** Description of the task **
The lines from the top of the listing through the one containing "DFT-r2SCAN run on Cu3Au-type" are to be retyped exactly, with no other lines.
# # # # #
Cs2NaFe3O6 in P21 was studied in r2SCAN, where its largest atomic moment equals 3.53 μB, its magnetisation equals 0.00 T and its lead of parallel spins over the best other order equals -469 meV per magnetic atom.
Within r2SCAN+rVV10, AgPbAuO$_2$ in C2/c is found to have a formation energy of -0.6 eV/atom.
Sr$_3$CaHfO$_6$ in R$\bar{3}$c (compare: mixture) was studied in PBE, where its volume in PBE equals 15.54 Å³ per atom and its formation energy in PBE equals -2.998 eV per atom.
Within r2SCAN, Bi7O12 in R-3 is found to have a volume of 16 Å³/atom.
Within r2SCAN+rVV10, RhTe$_6$I$_3$ in R$\bar{3}$c is found to have a density of 6.04 g/cm³, an energy above competing phases of -38 meV/atom and a cohesive energy of 2.76 eV/atom.
Within r2SCAN, Sr2FeCuP2F2 in Pccm is found to have a net magnetic moment of 0.0 μB/atom.
Within HSE06, NaAu$_3$Hf$_3$O$_8$ in R$\bar{3}$m is found to have a calculated band gap of 3.4 eV.
Within r2SCAN, PtAlSi in F$\bar{4}$3m is found to have a density of 8.52 g/cm³, a cohesive energy of 5.44 eV/atom and a states at Fermi level of 0.30 per eV per atom.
Calculated properties

PET-OMAD-S (machine-learned potential) run on Sc3InN4 (R-3m) finished: Tr(κ_L)/3 at 300 K = 11.30 W m⁻¹ K⁻¹, basal-plane (⊥ c) lattice thermal conductivity at T = 300 K = 13.24 W m⁻¹ K⁻¹, c-axis phonon thermal conductivity κ_ph at T = 300 K = 7.432 W m⁻¹ K⁻¹, κ_l,avg (300 K, no isotope scattering) = 11.31 W m⁻¹ K⁻¹
PW91 run on carobbiite (KF), biaxial ε_∥ = -1.5%, (001) plane finished: calculated min. direct gap = 6.164 eV; vs experimental value: unstrained KF (Fm-3m): band gap = 10.8 eV
DFT-PBEsol run on InAlSb2 (P-4m2), -1.5% biaxial strain in the (001) plane finished: E_strained − E_unstrained = 3.186 meV/atom, mean in-plane stress σ_∥ (positive = tensile) = -1.085 GPa
DFT (LDA) run on scheelite-type BaMoO4 finished: volume = 15.8 Å³ per atom; vs experimental value: volume = 16.67 Å³/atom (298 K, diffraction)
DFT-PBE run on zinc-blende InP finished: calculated energy gap = 0.66 eV; vs experimental value: band gap = 1.35 eV (sphalerite, at Γ)
PET-OMAD-S (machine-learned potential) run on Ba2SrHg3 (P-3m1) finished: volume = 32.9 Å³ per atom
DFT-r2SCAN run on Cu3Au-type Pt3Sn, biaxial ε_∥ = -1%, (001) plane finished: volume = 16.2 Å³ per atom; vs experimental value: unstrained Pt3Sn (Pm-3m): volume = 16.00 Å³/atom (diffraction)
DFT-r2SCAN run on RbO2 (I4/mmm) finished: density of states within about 0.2 eV of the Fermi energy = 1.909 states/eV per atom, avg. Fermi velocity v_F = 1.018 10⁵ m/s
PET-OMat-S (machine-learned potential) run on AlTiC2 (R-3m) finished: isotropic shear modulus μ (Hill approximation) = 90.38 GPa, Young's modulus E in the Hill approximation = 237.0 GPa, elastic stiffness coefficient c11 = 350.2 GPa, elastic stiffness coefficient c12 = 121.7 GPa, elastic stiffness coefficient c13 = 157.2 GPa, elastic stiffness coefficient c33 = 309.8 GPa
DFT-PBE run on MoNb2N3 (P-6m2) finished: calculated energy gap = 0.00 eV
GW (G0W0@LDA) run on PbSe (Fm-3m), lattice parameters set to BaSe values finished: calculated min. direct gap = 0.998 eV; vs experimental value: unstrained PbSe (rocksalt, Fm-3m): smallest direct gap = 0.29 eV (300 K, direct)
PET-MAD-S 1.6 (machine-learned potential) run on HfTaNb2N4 (P-6m2) finished: isotropic shear modulus μ (Hill approximation) = 184.3 GPa, Young's modulus E in the Hill approximation = 443.4 GPa, elastic stiffness coefficient c11 = 498.3 GPa, elastic stiffness coefficient c12 = 162.7 GPa, elastic stiffness coefficient c13 = 85.34 GPa, elastic stiffness coefficient c33 = 572.0 GPa
DFT-PBEsol run on Ti2Ag (I4/mmm) finished: volume = 16.6 Å³ per atom
DFT-PBEsol run on CuAu-ordered Ga2PAs (P-4m2), -3% biaxial strain in the (001) plane finished: calculated min. direct gap = 1.161 eV; vs experimental value: GaP0.5As0.5 (alloy, F-43m): smallest direct gap = 2.04 eV (polycrystal, 1e+17 carriers per cm³, 300 K, electroreflectance)
DFT-PBEsol run on KO3Br (R3m) finished: bulk modulus = 21 GPa; vs experimental value: bulk modulus = 18.8 GPa (powder, high-pressure X-ray diffraction)
DFT-PBEsol run on CsCl-type IrGa, lattice parameters set to IrAl values finished: calculated energy gap = 0.00 eV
# # # # #
** Result below **
Cs2NaFe3O6 in P21 was studied in r2SCAN, where its largest atomic moment equals 3.53 μB, its magnetisation equals 0.00 T and its lead of parallel spins over the best other order equals -469 meV per magnetic atom.
Within r2SCAN+rVV10, AgPbAuO$_2$ in C2/c is found to have a formation energy of -0.6 eV/atom.
Sr$_3$CaHfO$_6$ in R$\bar{3}$c (compare: mixture) was studied in PBE, where its volume in PBE equals 15.54 Å³ per atom and its formation energy in PBE equals -2.998 eV per atom.
Within r2SCAN, Bi7O12 in R-3 is found to have a volume of 16 Å³/atom.
Within r2SCAN+rVV10, RhTe$_6$I$_3$ in R$\bar{3}$c is found to have a density of 6.04 g/cm³, an energy above competing phases of -38 meV/atom and a cohesive energy of 2.76 eV/atom.
Within r2SCAN, Sr2FeCuP2F2 in Pccm is found to have a net magnetic moment of 0.0 μB/atom.
Within HSE06, NaAu$_3$Hf$_3$O$_8$ in R$\bar{3}$m is found to have a calculated band gap of 3.4 eV.
Within r2SCAN, PtAlSi in F$\bar{4}$3m is found to have a density of 8.52 g/cm³, a cohesive energy of 5.44 eV/atom and a states at Fermi level of 0.30 per eV per atom.
Calculated properties

PET-OMAD-S (machine-learned potential) run on Sc3InN4 (R-3m) finished: Tr(κ_L)/3 at 300 K = 11.30 W m⁻¹ K⁻¹, basal-plane (⊥ c) lattice thermal conductivity at T = 300 K = 13.24 W m⁻¹ K⁻¹, c-axis phonon thermal conductivity κ_ph at T = 300 K = 7.432 W m⁻¹ K⁻¹, κ_l,avg (300 K, no isotope scattering) = 11.31 W m⁻¹ K⁻¹
PW91 run on carobbiite (KF), biaxial ε_∥ = -1.5%, (001) plane finished: calculated min. direct gap = 6.164 eV; vs experimental value: unstrained KF (Fm-3m): band gap = 10.8 eV
DFT-PBEsol run on InAlSb2 (P-4m2), -1.5% biaxial strain in the (001) plane finished: E_strained − E_unstrained = 3.186 meV/atom, mean in-plane stress σ_∥ (positive = tensile) = -1.085 GPa
DFT (LDA) run on scheelite-type BaMoO4 finished: volume = 15.8 Å³ per atom; vs experimental value: volume = 16.67 Å³/atom (298 K, diffraction)
DFT-PBE run on zinc-blende InP finished: calculated energy gap = 0.66 eV; vs experimental value: band gap = 1.35 eV (sphalerite, at Γ)
PET-OMAD-S (machine-learned potential) run on Ba2SrHg3 (P-3m1) finished: volume = 32.9 Å³ per atom
DFT-r2SCAN run on Cu3Au-type Pt3Sn, biaxial ε_∥ = -1%, (001) plane finished: volume = 16.2 Å³ per atom; vs experimental value: unstrained Pt3Sn (Pm-3m): volume = 16.00 Å³/atom (diffraction)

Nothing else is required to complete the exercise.